* [EXCERPT TO READ]
Content starts

The fundamental irrationality of our current legislation also becomes transparent if we do a simple extrapolation for the future development. We have documented above that the analog media are being continuously substituted by digital media. Within digital media usage, we have observed the extreme dominance of the platforms, whereas the digital offers of editorial media achieve hardly any visibility. The obvious question is: What will be the situation in the future—for instance, in a scenario where we will mainly have platforms and hardly any remaining editorial media or publishers? Will the framework that has guided German media regulation for decades not be relevant anymore? Will we suspend the constitutional requirement to warrant free media for our democracy?
In Germany, the new set of regulations by the EU (DMA/DSA) has now created even counter-productive side effects. As delineated above, the responsibility for media content is attributed clearly to the federal states in Germany and governed by the Interstate Media Agreement (MStV). This is particularly the case for media concentration law. Moreover, it would be easy to translate the provisions governing media monopolization in this legislation (MStV) into the digital sphere, including the 30% market share cap for media genres relevant for the shaping of political opinions. However, recent upgrades of this legislation have focused on analog media—potentially based on the misconception that the EU is responsible. Thus, a renewal of these open legislative tasks has been postponed for more than 12 years.
Accordingly, we see a substantial threat to free and independent media that is not being tackled by serious countermeasures. In the past, independence of the media meant that the media should not be controlled by anybody—not by the state, but also not by other groups or agents, such as religious associations or powerful corporations. In a situation where entire media categories relevant to the shaping of political opinions are owned and controlled by big tech corporations, this independence is destroyed. Under the conditions of monopolies, we have also lost pluralism of providers. Moreover, due to the high interdependence between the tech companies and Western governments in fields such as the hosting and storing of government data as well as cybersecurity, the principle of the independence of the media from the state will be abolished. Finally, we will lose journalism on a broad scale.
Due to the fact that the tech platforms have “succeeded” in being regulated not as media, but as “service providers” or “intermediaries”, they will have managed in just a few years from now to nullify the full set of principles that have guided the regulation of the media as the foundation of our Western democracies for decades. The principles of classic media law will no longer apply.

Content ends

* [TRY IT]
According to the excerpt on German media regulation, what market share cap applies to media genres relevant for the shaping of political opinions? Please answer in a few words.

* [DATASET EXTRACT]
Content starts

that the polarisation points towards, which can move a barrier by several tenths of an eV. It has doubts on a distorted electrode and a face that reacted, as the electrode took some of the film's anions.", "r²SCAN+rVV10": -0.6, "PBEsol": -0.55, "LDA": -0.55, "RPBE": -0.55}], "agreement": {"margin": 0.05, "all methods": {"on_each_member's_sign": {"agree": 4, "disagree": 0}, "on_each_pair's_order": {"agree": 6, "disagree": 0}}, "PBEsol against r²SCAN+rVV10": {"on_each_member's_sign": {"agree": 4, "disagree": 0}, "on_each_pair's_order": {"agree": 6, "disagree": 0}, "mean_difference": 0.0975, "mean_absolute_difference_as_percent_of_the_mean_size": 11.8, "mean_absolute_difference_in_changes_between_members_as_percent_of_their_mean_size": 9.2}, "LDA against r²SCAN+rVV10": {"on_each_member's_sign": {"agree": 4, "disagree": 0}, "on_each_pair's_order": {"agree": 6, "disagree": 0}, "mean_difference": 0.103, "mean_absolute_difference_as_percent_of_the_mean_size": 12.4, "mean_absolute_difference_in_changes_between_members_as_percent_of_their_mean_size": 9.2}, "RPBE against r²SCAN+rVV10": {"on_each_member's_sign": {"agree": 4, "disagree": 0}, "on_each_pair's_order": {"agree": 6, "disagree": 0}, "mean_difference": 0.0775, "mean_absolute_difference_as_percent_of_the_mean_size": 9.4, "mean_absolute_difference_in_changes_between_members_as_percent_of_their_mean_size": 5.8}, "TASK against r²SCAN+rVV10": {"on_each_member's_sign": {"agree": 2, "disagree": 0}, "on_each_pair's_order": {"agree": 1, "disagree": 0}, "mean_difference": -0.105, "mean_absolute_difference_as_percent_of_the_mean_size": 15.1, "mean_absolute_difference_in_changes_between_members_as_percent_of_their_mean_size": 22.9}}}, {"quantity": "the top electrode's effective screening length, in Å", "methods_and_checks": ["Each is a shorted, periodic stack of one domain at 0 K, relaxed in r²SCAN+rVV10 in VASP from interfaces that the learned potential PET-MAD proposed. The other methods are single points on that structure. The electrodes are strained onto the film, by amounts and in cells that can differ between members. An alloy is one ordered arrangement. A barrier is the distance from the Fermi level to the film's band edge, extrapolated to its outermost cations along the straight line of the electrostatic potential at its middle's atoms, whose slope is the field. The effective screening length is ε₀ times the barrier's change on switching, over the displacement field's. A cubic electrode on a perovskite keeps one registry, and otherwise each polarity has its own lowest interfaces. A change in their bonding can outweigh the imperfect screening, and reverse the sign. The barriers' changes on switching also miss our mark. So far seven are a mean of 0.6 eV (128%) from measured ones, which is worse than guessing no change. SrRuO₃'s screening length on BaTiO₃ is 2.1 and 3.4 times two measured ones. An electrode twice as thick moved two stacks' changes by 0.05 eV (14 and 21%). Faces of nearly the same energy can have very different barriers, and the search can miss a lower one. In 19 cases that were searched again, 17 ended within 0.04 J/m² and about 0.2 eV (11%) in their barriers. Two, on NbN and TaC, differed by 0.5 and 0.9 J/m², the first with a barrier 0.8 eV (24%) away. Between HfO₂, Hf₀.₅Zr₀.₅O₂ and ZrO₂ on one electrode, beyond the usual shift between those films, a fifth of the barriers differed by over 0.25 eV (13% of their mean), and the worst by 2 eV, which can reverse the change on switching. So such a difference may come from the face that was found, and not from the film or electrode."], "members": [{"member": "AlN", "note": "Its cell has 8 Å², with an electrode strained by up to 6%. The film is reconstructed at the face that the polarisation points towards, which can move a barrier by several tenths of an eV. It has doubts on a face that reacted, as the electrode took some of the film's anions.", "r²SCAN+rVV10": -0.035}, {"member": "Al₀.₆₇Sc₀.₃₃N", "note": "Its cell has 28 Å², with an electrode strained by up to 4%. It has doubts on a distorted electrode and a face that reacted, as the electrode took some of the film's anions.", "r²SCAN+rVV10": -0.011}, {"member": "GaN", "note": "Its cell has 61 Å², with an electrode strained by up to 4%. The film is reconstructed at the face that the polarisation points towards, which can move a barrier by several tenths of an eV. It has doubts on a distorted electrode, a face that reacted, as the electrode took some of the film's anions and a band edge that is pinned by carriers in the film (so its barrier there, field and screening length aren't the interface's own).", "r²SCAN+rVV10": -0.041}, {"member": "Ga₀.₆₇Sc₀.₃₃N", "note": "Its cell has 28 Å², with an electrode strained by up to 2%. The film is reconstructed at the face that the polarisation points towards, which can move a barrier by several tenths of an eV. It has doubts on a distorted electrode and a face that reacted, as the electrode took some of the film's anions.", "r²SCAN+rVV10": -0.022}]}, {"quantity": "the field along the polarisation, in MV/cm", "methods_and_checks": ["Each is a shorted, periodic stack of one domain at 0 K, relaxed in r²SCAN+rVV10 in VASP from interfaces that the learned potential PET-MAD proposed. The other methods are single points on that structure. The electrodes are strained onto the film, by amounts and in cells that can differ between members. An alloy is one ordered arrangement. A barrier is the distance from the Fermi level to the film's band edge, extrapolated to its outermost cations along the straight line of the electrostatic potential at its middle's atoms, whose slope is the field. A cubic electrode on a perovskite keeps one registry, and otherwise each polarity has its own lowest interfaces. A change in their bonding can outweigh the imperfect screening, and reverse the sign. The barriers' changes on switching also miss our mark. So far seven are a mean of 0.6 eV (128%) from measured ones, which is worse than guessing no change. SrRuO₃'s screening length on BaTiO₃ is 2.1 and 3.4 times two measured ones. An electrode twice as thick moved two stacks' changes by 0.05 eV (14 and 21%). Faces of nearly the same energy can have very different barriers, and the search can miss a lower one. In 19 cases that were searched again, 17 ended within 0.04 J/m² and about 0.2 eV (11%) in their barriers. Two, on NbN and TaC, differed by 0.5 and 0.9 J/m², the first with a barrier 0.8 eV (24%) away. Between HfO₂, Hf₀.₅Zr₀.₅O₂ and ZrO₂ on one electrode, beyond the usual shift between those films, a fifth of the barriers differed by over 0.25 eV (13% of their mean), and the worst by 2 eV, which can reverse the change on switching. So such a difference may come from the face that was found, and not from the film or electrode."], "members": [{"member": "AlN", "note": "Its cell has 8 Å², with an electrode strained by up to 6%. The film is reconstructed at the face that the polarisation points towards, which can move a barrier by several tenths of an eV. It has doubts on a face that reacted, as the electrode took some of the film's anions.", "r²SCAN+rVV10": 6.32, "PBEsol": 5.54, "LDA": 5.48, "RPBE": 5.78, "TASK": 7.42}, {"member": "Al₀.₆₇Sc₀.₃₃N", "note": "Its cell has 28 Å², with an electrode strained by up to 4%. It has doubts on a distorted electrode and a face that reacted, as the electrode took some of the film's anions.", "r²SCAN+rVV10": 1.59, "PBEsol": 1.2, "LDA": 1.15, "RPBE": 1.27, "TASK": 1.68}, {"member": "GaN", "note": "Its cell has 61 Å², with an electrode strained by up to 4%. The film is reconstructed at the face that the polarisation points towards, which can move a barrier by several tenths of an eV. It has doubts on a distorted electrode, a face that reacted, as the electrode took some of the film's anions and a band edge that is pinned by carriers in the film (so its barrier there, field and screening length aren't the interface's own).", "r²SCAN+rVV10": 7.15, "PBEsol": 6.41, "LDA": 6.38, "RPBE": 6.56}, {"member": "Ga₀.₆₇Sc₀.₃₃N", "note": "Its cell has 28 Å², with an electrode strained by up to 2%. The film is reconstructed at the face that the polarisation points towards, which can move a barrier by several tenths of an eV. It has doubts on a distorted electrode and a face that reacted, as the electrode took some of the film's anions.", "r²SCAN+rVV10": 3.22, "PBEsol": 2.92, "LDA": 2.91, "RPBE": 2.92}], "agreement": {"margin": 0.3, "all methods": {"on_each_member's_sign": {"agree": 4, "disagree": 0}, "on_each_pair's_order": {"agree": 6, "disagree": 0}}, "PBEsol against r²SCAN+rVV10": {"on_each_member's_sign": {"agree": 4, "disagree": 0}, "on_each_pair's_order": {"agree": 6, "disagree": 0}, "mean_difference": -0.553, "mean_absolute_difference_as_percent_of_the_mean_size": 12.1, "mean_absolute_difference_in_changes_between_members_as_percent_of_their_mean_size": 9.0}, "LDA against r²SCAN+rVV10": {"on_each_member's_sign": {"agree": 4, "disagree": 0}, "on_each_pair's_order": {"agree": 6, "disagree": 0}, "mean_difference": -0.59, "mean_absolute_difference_as_percent_of_the_mean_size": 12.9, "mean_absolute_difference_in_changes_between_members_as_percent_of_their_mean_size": 9.7}, "RPBE against r²SCAN+rVV10": {"on_each_member's_sign": {"agree": 4, "disagree": 0}, "on_each_pair's_order": {"agree": 6, "disagree": 0}, "mean_difference": -0.438, "mean_absolute_difference_as_percent_of_the_mean_size": 9.6, "mean_absolute_difference_in_changes_between_members_as_percent_of_their_mean_size": 5.5}, "TASK against r²SCAN+rVV10": {"on_each_member's_sign": {"agree": 2, "disagree": 0}, "on_each_pair's_order": {"agree": 1, "disagree": 0}, "mean_difference": 0.595, "mean_absolute_difference_as_percent_of_the_mean_size": 15.0, "mean_absolute_difference_in_changes_between_members_as_percent_of_their_mean_size": 21.4}}}]}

Content ends

* [RESPONSE AREA]
A 30% market share cap.